Property #5: The Deal
I bought this house from a turnkey provider. After purchasing my first couple of properties, I visited Memphis to get they lay of the land and meet some of my partners in person. I toured some neighborhoods and properties with this particular provider, and liked their approach to the business. In fact, I actually toured this specific property while the rehab was underway, and decided to go forward with an offer the next day.
As was the case with nearly all my purchases after Properties #1 and #2, I used a mortgage to finance this purchase. (Here’s why.) The rate on this mortgage was 4.95%, pretty consistent with the other mortgages I initiated around this time.
This house was a 3-bedroom with 2 full baths, and was located in handsome-looking subdivision in the 38141 zip code. This is one of the nicer areas in which I own properties — let’s call it a solid B- neighborhood — but prices on these townhomes are still quite reasonable.
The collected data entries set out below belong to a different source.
First-principles data

1. pyrite-type GeN2 in Pa-3, +1% biaxial strain in the (001) plane: SevenNet-l3i5+D3(BJ) (machine-learned potential) energy relative to the unstrained cell 2.830 meV/atom, mean in-plane stress, positive in tension 5.007 GPa
2. 2H-AlCuO$_2$, -4.5% [1$\bar{1}$00] uniaxial strain, lateral dimensions fixed: DFT-LDA energy relative to the unstrained cell 21.87 meV/atom, uniaxial stress, positive in tension -16.30 GPa
3. IrAuS$_2$ in R$\bar{3}$m, rhombohedral, uniaxial strain ∥ [0001]: -2%: DFT (r2SCAN) energy relative to the unstrained cell 6.429 meV/atom, uniaxial stress, positive in tension -5.342 GPa
4. Ti2GaGe3 in Amm2, +1.6% biaxial strain in the (001) plane: HSEsol energy relative to the unstrained cell 7.694 meV/atom, mean in-plane stress, positive in tension 4.875 GPa
5. ceria (CeO2) in Fm-3m, +1.5% shear strain between [001] and [110]: DFT (r2SCAN) energy relative to the unstrained cell 0.522 meV/atom, shear stress 0.828 GPa
6. geikielite (MgTiO3) in R-3, +3% biaxial strain in the (11-20) plane: DFT-LDA energy relative to the unstrained cell 16.89 meV/atom, mean in-plane stress, positive in tension 8.709 GPa
7. AlN in P4$_2$/mnm, tetragonal, uniaxial strain ∥ [110]: +3%: PBEsol+D3(BJ) energy relative to the unstrained cell 8.718 meV/atom, uniaxial stress, positive in tension 8.660 GPa
8. Zn3MoO6 in R3, -1% biaxial strain in the (0001) plane: DFT (r2SCAN) energy relative to the unstrained cell 1.982 meV/atom, mean in-plane stress, positive in tension -2.995 GPa
9. AlAgTe$_2$ in I$\bar{4}$2d, tetragonal, +1.6% equibiaxial strain in (110), other strain components zero: DFT (r2SCAN) energy relative to the unstrained cell 5.078 meV/atom, mean in-plane stress, positive in tension 1.598 GPa
10. L12 Pd$_3$Fe in Pm$\bar{3}$m, cubic, +4.5% equibiaxial strain in (110), other strain components zero: SevenNet-l3i5 (machine-learned potential) energy relative to the unstrained cell 77.00 meV/atom, mean in-plane stress, positive in tension 17.42 GPa
11. SnCdAg$_2$S$_4$ in Pm, monoclinic, uniaxial strain ∥ [100]: +4.5%: PET-OMat-S (machine-learned potential) energy relative to the unstrained cell 8.829 meV/atom, uniaxial stress, positive in tension 2.506 GPa
12. MoNiAl2 in Fm-3m, +1% biaxial strain in the (001) plane: EAM (force field) energy relative to the unstrained cell -1.216 meV/atom, mean in-plane stress, positive in tension -1.183 GPa
13. Na3HF2 in Immm, +1.6% uniaxial strain along [001]: DFT (r2SCAN) energy relative to the unstrained cell 0.678 meV/atom, uniaxial stress, positive in tension 1.076 GPa
14. Lu$_2$SrS$_2$H$_4$ in I4/mmm, tetragonal, uniaxial strain ∥ [100]: -0.5%: DFT (r2SCAN) energy relative to the unstrained cell 0.165 meV/atom, uniaxial stress, positive in tension -0.736 GPa
15. ordered Cd$_{0.8}$Zn$_{0.2}$Se$_{0.2}$Te$_{0.8}$ in I$\bar{4}$m2, tetragonal, -2.25% equibiaxial strain in (001), other strain components zero: DFT (PBEsol) energy relative to the unstrained cell 10.15 meV/atom, mean in-plane stress, positive in tension -2.403 GPa
16. Al$_3$AsSb$_2$ in P3m1, trigonal, -1.6% equibiaxial strain in (0001): DFT (PBEsol) energy relative to the unstrained cell 5.597 meV/atom, mean in-plane stress, positive in tension -2.075 GPa
17. w-BAs, uniaxial strain ∥ [0001]: -3%: WC energy relative to the unstrained cell 15.22 meV/atom, uniaxial stress, positive in tension -12.13 GPa
18. WC-type NbN, -1% equibiaxial strain in (10$\bar{1}$0): PET-OMat-S (machine-learned potential) energy relative to the unstrained cell 5.138 meV/atom, mean in-plane stress, positive in tension -7.492 GPa
19. RbLiGeF6 in P312, +3.6% shear strain between [0001] and [1-100]: PET-MAD-S 1.6 (machine-learned potential) energy relative to the unstrained cell 1.015 meV/atom, shear stress 0.589 GPa
20. AgHSe in Aem2, orthorhombic, +3% equibiaxial strain in (100): DFT-LDA energy relative to the unstrained cell 3.248 meV/atom, mean in-plane stress, positive in tension 0.870 GPa
21. ordered Ga$_{0.6}$Al$_{0.4}$P$_{0.6}$Sb$_{0.4}$ in Imm2, orthorhombic, -3% equibiaxial strain in (001): DFT (r2SCAN) energy relative to the unstrained cell 16.96 meV/atom, mean in-plane stress, positive in tension -4.006 GPa
22. SnGe4Se4Te in R3m, -1.5% biaxial strain in the (0001) plane: hybrid DFT (HSE06) energy relative to the unstrained cell 3.030 meV/atom, mean in-plane stress, positive in tension -1.273 GPa
23. CsClF$_6$ in R$\bar{3}$, rhombohedral, +0.8% equibiaxial strain in (0001): SevenNet-l3i5 (machine-learned potential) energy relative to the unstrained cell 0.127 meV/atom, mean in-plane stress, positive in tension 0.136 GPa
24. rhombohedral Al4C3 in R-3m, +2% uniaxial strain along [11-20]: DFT (r2SCAN) energy relative to the unstrained cell 4.115 meV/atom, uniaxial stress, positive in tension 5.758 GPa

The entire subdivision has the same style of townhomes, two units for each structure, and they were built in 1993, which makes this one of the younger properties in my portfolio.
Here are some facts about this particular house:
Built in 1993
Central air
1507 square feet of interior space
Full turnkey rehab
Hard-surface flooring except carpet in bedrooms and upstairs to reduce noise
Small yard
The property was offered at $99,500. With turnkey purchases, you generally have to pay list price, which is what I did. We expected to get rent of $950, which would fall just short of the “1% rule”.
Property #5: Due Diligence
With a turnkey purchase, you’re relying on the provider to deliver the product they promised, so it’s normal for the provider to order a 3rd-party inspection, and then provide evidence of any fixes they made in response to the inspection. That’s exactly what happened here, so I was confident I was getting a house in great shape.
Because I was using a mortgage, I also had an appraisal. The appraisal came in low, and $90,000 (compared to purchase price of $99,500). Whenever this happens, you have an opportunity to renegotiate the price with the seller. We agreed to lower the price to $95,000, which I felt was a win for me despite the lower appraisal.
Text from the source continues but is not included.